WORK TO BE COMPLETED:
Using the notes on Gaussian mixture models, answer the following:
(a) Which chapter of (Bishop 2006) does the set take inspiration from?
(b) What does the single digit in the $k$ dimensional vector $z$ indicate?
(c) By what do the notes multiply and divide before decomposing the expression into two parts?

EXTRACT:
Gaussian Mixture Models

This set takes inspiration from chapter 9.2 of (Bishop 2006). We assume that the reader already knows quite well what is a Gaussian mixture model and we will just restate the models here. We will discuss the problem of estimating the best possible parameters (so, this is a density estimation problem) when the data is generated by a mixture of Gaussians.

$$ \mathcal{N}(x \mid \mu, \Sigma) = \frac{1}{\sqrt{ 2\pi }} \frac{1}{\lvert \Sigma \rvert^{1/2} } \exp \left( -\frac{1}{2} (x - \mu)^{T} \Sigma^{-1}(x - \mu) \right) $$

Problem statement 🟩

$$ p(z) = \prod_{i = 1}^{k} \pi_{i}^{z_{i}} $$

Because we know that $z$ is a $k$ dimensional vector that has a single digit indicating which Gaussian was chosen.

The Maximum Likelihood problem 🟩–

$$ \min_{\pi, \mu, \Sigma} \log p(X \mid \pi, \mu, \Sigma) = \sum_{n = 1}^{N} \log \left\{ \sum_{i = 1}^{K} \pi_{i} \mathcal{N}(x_{n} \mid \mu_{k}, \Sigma_{k}) \right\} $$$$ \Theta = \left\{ \pi_{k}, \mu_{k}, \Sigma_{k} : k \leq K \right\} $$$$ \mathcal{N}(x_{n} \mid x_{n}, \mu_{i}, \sigma_{i}) = \frac{1}{\sqrt{ 2\pi } \sigma_{_{i}}} $$

If we have a single point, and $\sigma_{i} \to 0$ which is reasonable because we have a single point on the mean, then this value explodes and makes the whole log-likelihood to go to infinity. This is a case we don’t want to explore. There are some methods that try to solve this problem. But in this setting we don’t want to explore this, and focus on the expectation maximization algorithm.

Ideas for the solution 🟨

$$ \log p(X, Z) = \sum_{n = 1}^{N}\log \left\{ \pi_{z} \mathcal{N}(x_{n} \mid \mu_{z}, \Sigma_{z}) \right\} = \sum_{n = 1}^{N} (\log \pi_{z} + \log\mathcal{N}(x_{n} \mid \mu_{z}, \Sigma_{z})) $$$$ \log p(X) = \mathbb{E}_{Z \sim q} \left[ \log \frac{P(X, Z)}{P(Z \mid X)} \right] $$

Using product rule and using the expectation to get rid of the $Z$.

The interesting part comes when we multiply and divide by $q(Z)$ then we can decompose it further into two parts:

$$ \log p(X) = \mathbb{E}_{Z \sim q} \left[ \log \frac{P(X, Z)}{q(Z)} \right] + \mathbb{E}_{Z \sim q} \left[ \log \frac{q(Z)}{P(Z \mid X)} \right] = M(q, \theta) + E(q, \theta) $$

We note that $E$ is a Kullback-Leibler divergence so it’s always positive, and we have $\log p(X) \geq M(q, \theta)$.

Another fundamental operation is that we can find the parameters of $q$ such that $E$ is null, because we know that if two distributions are the same then the divergence is null. We can compute this because we know the values of the posterior.

COLLECTED DATA:

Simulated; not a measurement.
{"material": "Al(111) on MoN(10−11) (δ-MoN structure)", "family": "metal films on ceramics with which they would react", "design": {"metal": "Al(111)", "substrate": "MoN(10-11)"}, "interface": "Al(111) on MoN(10−11) (δ-MoN structure)", "metal_structure": "fcc", "model": "A clean film on a clean face, at 0 K. It is strained to a common cell with at least six of its atoms to a layer, and never to a smaller one or a multiple of that, even where the two lattices match, so it usually meets the face at many different sites. The work of adhesion is the work to part them, or twice the metal's surface energy if that is less. The contact angle follows from it by the Young–Dupré equation.", "method": "r²SCAN+rVV10 with PAW at 450 eV, in the DFT code. The learned potential PET-MAD searched for the face's reconstruction and the film's placing, and DFT relaxed the lowest that it found, with the ceramic's lower half held and the film's outer layers rigid. There is no dipole correction. Each material's crystal and surface energy, and an insulator's band edges, were calculated once beforehand, and aren't among this design's timed runs.", "check_against_measurements": {"summary": "This method failed its check. On 45 pairs that would react, changes in the work of adhesion were 1.3 J/m² from those of liquid drops, mostly read at second hand, where 0.45 was allowed and predicting none gives 0.94. Under half of the large changes had the right sign. The drops' works were divided by 0.78, for temperature. A real drop lies on the products of its reaction, while this film lies on the unreacted crystal. The angle was not scored, and the height and any barrier are unchecked.", "properties": {}}, "caution": "Some of these results are doubtful; see the notes after them.", "work_of_adhesion_J_per_m2": 2.06, "work_to_part_J_per_m2": 3.14, "work_to_part_before_sides_relax_J_per_m2": 3.6, "work_to_part_by_PET_MAD_J_per_m2": 2.59, "given_back_as_sides_relax_J_per_m2": {"film": 0.31, "ceramic": 0.15}, "contact_angle_degrees": 0, "metal_surface_energy_J_per_m2": 1.03, "ceramic_surface_energy_mean_of_both_faces_J_per_m2": 2.66, "first_layer_above_highest_ceramic_atom_angstrom": 1.79, "first_layer_to_nearest_ceramic_atom": {"Al–N": {"least_angstrom": 1.87, "mean_angstrom": 2.38, "film_atoms": 12, "film_atoms_near_the_least": 8, "near_means_within_angstrom": 0.35}, "Al–Mo": {"least_angstrom": 2.69, "mean_angstrom": 2.78, "film_atoms": 12, "film_atoms_near_the_least": 12, "near_means_within_angstrom": 0.35}}, "in_the_top_angstrom_of_a_cell_of_the_bare_face": "4 N and 4 Mo", "area_angstrom2": 85.9, "film_principal_strains": [0.0235, 0.0145], "angle_as_laid_between_film_shortest_in_plane_bond_and_face_shortest_repeat_degrees": 0.0, "k_mesh": [5, 2, 1], "crystals": ["MoN is indexed in P63mc, with a = 5.723 Å, c = 5.630 Å, as DFT relaxed it. It started from the Crystallography Open Database's entry 1532798, which PET-MAD relaxed first."], "structure_relaxed_by_PET_MAD": {"cell_angstrom": [[-2.04, 5.347, 0.0], [-14.016, -5.347, 0.0], [0.0, 0.0, 29.682]], "elements": ["N", "N", "N", "N", "Mo", "Mo", "Mo", "Mo", "Mo", "Mo", "Mo", "Mo", "N", "N", "N", "N", "N", "N", "N", "N", "Mo", "Mo", "Mo", "Mo", "Mo", "Mo", "Mo", "Mo", "N", "N", "N", "N", "N", "N", "N", "N", "Mo", "Mo", "Mo", "Mo", "Mo", "Mo", "Mo", "Mo", "N", "N", "N", "N", "N", "N", "N", "N", "Mo", "Mo", "Mo", "Mo", "Mo", "Mo", "Mo", "Mo", "N", "N", "N", "N", "N", "N", "N", "N", "Mo", "Mo", "Mo", "Mo", "Mo", "Mo", "Mo", "Mo", "N", "N", "N", "N", "N", "N", "N", "N", "Mo", "Mo", "Mo", "Mo", "Mo", "Mo", "Mo", "Mo", "N", "N", "N", "N", "Al", "Al", "Al", "Al", "Al", "Al", "Al", "Al", "Al", "Al", "Al", "Al", "Al", "Al", "Al", "Al", "Al", "Al", "Al", "Al", "Al", "Al", "Al", "Al", "Al", "Al", "Al", "Al", "Al", "Al", "Al", "Al", "Al", "Al", "Al", "Al", "Al", "Al", "Al", "Al", "Al", "Al", "Al", "Al", "Al", "Al", "Al", "Al"], "positions_angstrom": [[-5.031, 4.206, 5.5], [-11.019, -1.142, 5.5], [-4.025, 1.526, 5.52], [-12.053, 1.526, 5.52], [-1.941, 2.321, 5.948], [-9.969, 2.321, 5.948], [-4.831, -0.323, 5.96], [-12.859, -0.323, 5.96], [-5.856, 2.369, 5.959], [-11.844, -2.978, 5.959], [-2.977, 4.99, 5.964], [-8.965, -0.358, 5.964], [-6.966, 0.403, 6.04], [-14.994, 0.403, 6.04], [-5.957, -2.271, 6.036], [-13.986, -2.271, 6.036], [-1.997, 0.79, 7.403], [-10.025, 0.79, 7.403], [-3.0, 3.429, 7.4], [-8.989, -1.918, 7.4], [-5.073, 4.184, 7.582], [-11.061, -1.164, 7.582], [-7.022, -1.127, 7.509], [-15.05, -1.127, 7.509], [-8.029, 1.51, 7.502], [-14.017, -3.837, 7.502], [-4.049, 1.525, 7.6], [-10.037, -3.823, 7.6], [-6.006, 2.297, 8.037], [-11.995, -3.05, 8.037], [-4.983, -0.368, 8.037], [-13.012, -0.368, 8.037], [-8.805, 2.761, 9.15], [-14.794, -2.587, 9.15], [-7.881, 0.061, 9.165], [-13.87, -5.287, 9.165], [-5.819, 0.828, 9.644], [-13.848, 0.828, 9.644], [-2.784, 3.406, 9.602], [-8.772, -1.941, 9.602], [-1.848, 0.952, 9.602], [-9.876, 0.952, 9.602], [-4.758, -1.815, 9.653], [-12.786, -1.815, 9.653], [-2.736, -1.044, 9.768], [-10.764, -1.044, 9.768], [-3.882, 1.582, 9.885], [-9.87, -3.766, 9.885], [-5.914, -0.729, 11.146], [-13.941, -0.732, 11.146], [-6.903, 1.968, 11.131], [-12.89, -3.383, 11.131], [-8.947, 2.667, 11.32], [-14.934, -2.684, 11.321], [-4.936, 2.784, 11.311], [-10.924, -2.567, 11.31], [-3.882, -0.016, 11.31], [-11.909, -0.019, 11.31], [-7.973, 0.086, 11.302], [-13.96, -5.268, 11.302], [-1.921, 0.801, 11.796], [-9.95, 0.803, 11.796], [-2.897, 3.49, 11.765], [-8.886, -1.855, 11.764], [-4.712, 1.274, 12.894], [-10.696, -4.084, 12.893], [-5.783, 3.922, 12.952], [-11.766, -1.436, 12.951], [-3.736, 4.649, 13.422], [-9.725, -0.699, 13.421], [-6.702, 1.986, 13.338], [-12.683, -3.38, 13.339], [-5.723, -0.578, 13.342], [-13.744, -0.599, 13.341], [-2.732, 2.07, 13.424], [-8.721, -3.276, 13.423], [-8.751, 2.799, 13.532], [-14.733, -2.568, 13.532], [-7.771, 0.111, 13.542], [-13.751, -5.255, 13.543], [-3.826, 3.14, 14.904], [-9.813, -2.213, 14.903], [-2.768, 0.483, 14.855], [-10.795, 0.478, 14.856], [-4.858, 1.181, 15.096], [-12.872, 1.136, 15.096], [-0.781, 1.231, 15.088], [-8.818, 1.253, 15.087], [-1.807, 3.891, 15.097], [-7.804, -1.435, 15.096], [-5.93, 3.951, 15.107], [-11.898, -1.442, 15.105], [-5.82, -0.664, 15.398], [-13.834, -0.7, 15.397], [-6.789, 2.024, 15.375], [-12.764, -3.358, 15.376], [-8.287, -0.03, 17.396], [-9.302, 2.64, 17.398], [-10.905, 0.445, 16.918], [-13.452, -0.617, 17.29], [-11.933, 3.124, 16.927], [-14.471, 2.055, 17.26], [-16.271, -0.132, 17.396], [-17.915, -2.241, 16.928], [-17.294, 2.535, 17.398], [-18.927, 0.426, 16.918], [-6.502, 2.207, 17.26], [-7.523, 4.884, 17.29], [-7.17, 1.001, 19.628], [-8.193, 3.672, 19.636], [-10.091, 1.441, 19.601], [-11.932, -0.568, 19.584], [-11.114, 4.115, 19.602], [-12.952, 2.104, 19.562], [-14.76, -0.166, 19.636], [-16.644, -2.442, 19.604], [-15.772, 2.509, 19.629], [-17.662, 0.233, 19.601], [-19.354, -2.164, 19.565], [-20.373, 0.511, 19.582], [-5.672, 1.675, 21.879], [-6.692, 4.349, 21.879], [-8.518, 2.12, 21.879], [-10.344, -0.108, 21.879], [-9.538, 4.794, 21.879], [-11.364, 2.566, 21.879], [-13.19, 0.338, 21.879], [-15.016, -1.89, 21.879], [-14.21, 3.012, 21.879], [-16.036, 0.784, 21.879], [-17.862, -1.444, 21.879], [-18.882, 1.229, 21.879], [-8.787, 0.486, 24.182], [-9.807, 3.16, 24.182], [-11.633, 0.932, 24.182], [-13.459, -1.296, 24.182], [-12.653, 3.606, 24.182], [-14.479, 1.378, 24.182], [-16.305, -0.85, 24.182], [-18.131, -3.078, 24.182], [-17.325, 1.823, 24.182], [-19.151, -0.405, 24.182], [-6.961, 2.715, 24.182], [-7.981, 5.388, 24.182]]}, "structure_relaxed_by_DFT": {"cell_angstrom": [[-2.04, 5.347, 0.0], [-14.016, -5.347, 0.0], [0.0, 0.0, 29.682]], "elements": ["N", "N", "N", "N", "Mo", "Mo", "Mo", "Mo", "Mo", "Mo", "Mo", "Mo", "N", "N", "N", "N", "N", "N", "N", "N", "Mo", "Mo", "Mo", "Mo", "Mo", "Mo", "Mo", "Mo", "N", "N", "N", "N", "N", "N", "N", "N", "Mo", "Mo", "Mo", "Mo", "Mo", "Mo", "Mo", "Mo", "N", "N", "N", "N", "N", "N", "N", "N", "Mo", "Mo", "Mo", "Mo", "Mo", "Mo", "Mo", "Mo", "N", "N", "N", "N", "N", "N", "N", "N", "Mo", "Mo", "Mo", "Mo", "Mo", "Mo", "Mo", "Mo", "N", "N", "N", "N", "N", "N", "N", "N", "Mo", "Mo", "Mo", "Mo", "Mo", "Mo", "Mo", "Mo", "N", "N", "N", "N", "Al", "Al", "Al", "Al", "Al", "Al", "Al", "Al", "Al", "Al", "Al", "Al", "Al", "Al", "Al", "Al", "Al", "Al", "Al", "Al", "Al", "Al", "Al", "Al", "Al", "Al", "Al", "Al", "Al", "Al", "Al", "Al", "Al", "Al", "Al", "Al", "Al", "Al", "Al", "Al", "Al", "Al", "Al", "Al", "Al", "Al", "Al", "Al"], "positions_angstrom": [[-5.031, 4.206, 5.5], [-11.019, -1.142, 5.5], [-4.025, 1.526, 5.52], [-12.053, 1.526, 5.52], [-1.941, 2.321, 5.948], [-9.969, 2.321, 5.948], [-4.831, -0.323, 5.96], [-12.859, -0.323, 5.96], [-5.856, 2.369, 5.959], [-11.844, -2.978, 5.959], [-2.977, 4.99, 5.964], [-8.965, -0.358, 5.964], [-6.966, 0.403, 6.04], [-14.994, 0.403, 6.04], [-5.957, -2.271, 6.036], [-13.986, -2.271, 6.036], [-1.997, 0.79, 7.403], [-10.025, 0.79, 7.403], [-3.0, 3.429, 7.4], [-8.989, -1.918, 7.4], [-5.073, 4.184, 7.582], [-11.061, -1.164, 7.582], [-7.022, -1.127, 7.509], [-15.05, -1.127, 7.509], [-8.029, 1.51, 7.502], [-14.017, -3.837, 7.502], [-4.049, 1.525, 7.6], [-10.037, -3.823, 7.6], [-6.006, 2.297, 8.037], [-11.995, -3.05, 8.037], [-4.983, -0.368, 8.037], [-13.012, -0.368, 8.037], [-8.805, 2.761, 9.15], [-14.794, -2.587, 9.15], [-7.881, 0.061, 9.165], [-13.87, -5.287, 9.165], [-5.819, 0.828, 9.644], [-13.848, 0.828, 9.644], [-2.784, 3.406, 9.602], [-8.772, -1.941, 9.602], [-1.848, 0.952, 9.602], [-9.876, 0.952, 9.602], [-4.758, -1.815, 9.653], [-12.786, -1.815, 9.653], [-2.736, -1.044, 9.768], [-10.764, -1.044, 9.768], [-3.882, 1.582, 9.885], [-9.87, -3.766, 9.885], [-5.912, -0.735, 11.126], [-13.938, -0.739, 11.125], [-6.888, 1.977, 11.126], [-12.874, -3.375, 11.128], [-8.915, 2.646, 11.321], [-14.902, -2.706, 11.322], [-4.931, 2.796, 11.322], [-10.917, -2.554, 11.322], [-3.871, -0.023, 11.314], [-11.899, -0.025, 11.315], [-7.952, 0.102, 11.31], [-13.938, -5.254, 11.309], [-1.901, 0.796, 11.785], [-9.933, 0.802, 11.784], [-2.869, 3.488, 11.755], [-8.858, -1.853, 11.756], [-4.704, 1.272, 12.867], [-10.689, -4.088, 12.868], [-5.777, 3.924, 12.936], [-11.76, -1.434, 12.936], [-3.71, 4.647, 13.4], [-9.701, -0.698, 13.397], [-6.698, 1.969, 13.326], [-12.676, -3.403, 13.329], [-5.727, -0.571, 13.329], [-13.746, -0.596, 13.327], [-2.713, 2.061, 13.408], [-8.7, -3.284, 13.409], [-8.734, 2.802, 13.524], [-14.713, -2.575, 13.524], [-7.757, 0.114, 13.519], [-13.733, -5.262, 13.518], [-3.802, 3.132, 14.916], [-9.79, -2.217, 14.912], [-2.732, 0.476, 14.886], [-10.76, 0.478, 14.891], [-4.845, 1.173, 15.026], [-12.858, 1.127, 15.03], [-0.764, 1.22, 15.038], [-8.805, 1.255, 15.038], [-1.781, 3.881, 15.041], [-7.783, -1.432, 15.042], [-5.903, 3.946, 15.046], [-11.873, -1.443, 15.043], [-5.81, -0.662, 15.374], [-13.824, -0.704, 15.373], [-6.753, 2.014, 15.354], [-12.726, -3.37, 15.357], [-8.3, -0.026, 17.348], [-9.324, 2.639, 17.351], [-10.935, 0.444, 16.925], [-13.469, -0.65, 17.229], [-11.958, 3.136, 16.927], [-14.492, 2.028, 17.211], [-16.278, -0.172, 17.349], [-17.922, -2.285, 16.928], [-17.302, 2.494, 17.353], [-18.938, 0.378, 16.923], [-6.53, 2.199, 17.208], [-7.539, 4.865, 17.23], [-7.157, 0.981, 19.567], [-8.178, 3.652, 19.575], [-10.108, 1.468, 19.573], [-11.921, -0.624, 19.534], [-11.122, 4.14, 19.574], [-12.943, 2.05, 19.518], [-14.758, -0.137, 19.57], [-16.63, -2.461, 19.574], [-15.773, 2.536, 19.569], [-17.65, 0.209, 19.572], [-19.382, -2.121, 19.519], [-20.399, 0.555, 19.53], [-5.644, 1.682, 21.844], [-6.664, 4.355, 21.844], [-8.49, 2.127, 21.844], [-10.316, -0.101, 21.844], [-9.51, 4.801, 21.844], [-11.336, 2.573, 21.844], [-13.163, 0.345, 21.844], [-14.989, -1.883, 21.844], [-14.183, 3.018, 21.844], [-16.009, 0.79, 21.844], [-17.835, -1.438, 21.844], [-18.855, 1.236, 21.844], [-8.759, 0.493, 24.147], [-9.779, 3.167, 24.147], [-11.605, 0.939, 24.147], [-13.431, -1.289, 24.147], [-12.625, 3.613, 24.147], [-14.451, 1.384, 24.147], [-16.277, -0.844, 24.147], [-18.103, -3.072, 24.147], [-17.297, 1.83, 24.147], [-19.123, -0.398, 24.147], [-6.933, 2.721, 24.147], [-7.953, 5.395, 24.147]]}, "work_of_adhesion_is_capped": "The calculated work to part is larger than the metal's own work of cohesion, so the work of adhesion is the latter. The work to part is the interface's, and a margin of under about 0.1 J/m² doesn't settle which would break first.", "notes_on_the_results": {"warnings": ["The first layer's atoms have moved sideways against one another by 0.7 Å in rms, so that layer has turned or rearranged under the rest of the film, and the results are for that structure. In PET-MAD this placing takes 2.59 J/m² to part, against a median of 2.40 for all 16.", "By PET-MAD's energies of known phases, these two would react, by 0.77 eV an atom. This is their contact before any new phase has grown."]}, "run_times": ["search of a film's placings with PET-MAD (144 atoms): 102 s on 16 vCPUs (AMD EPYC).", "r²SCAN+rVV10 relaxation of a slab, 5 runs (48 to 144 atoms): 34 to 847 s each on 16 vCPUs (Intel Xeon)."]}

EXERCISE SOLUTION:
(a) Chapter 9.2
(b) Which Gaussian was chosen
(c) $q(Z)$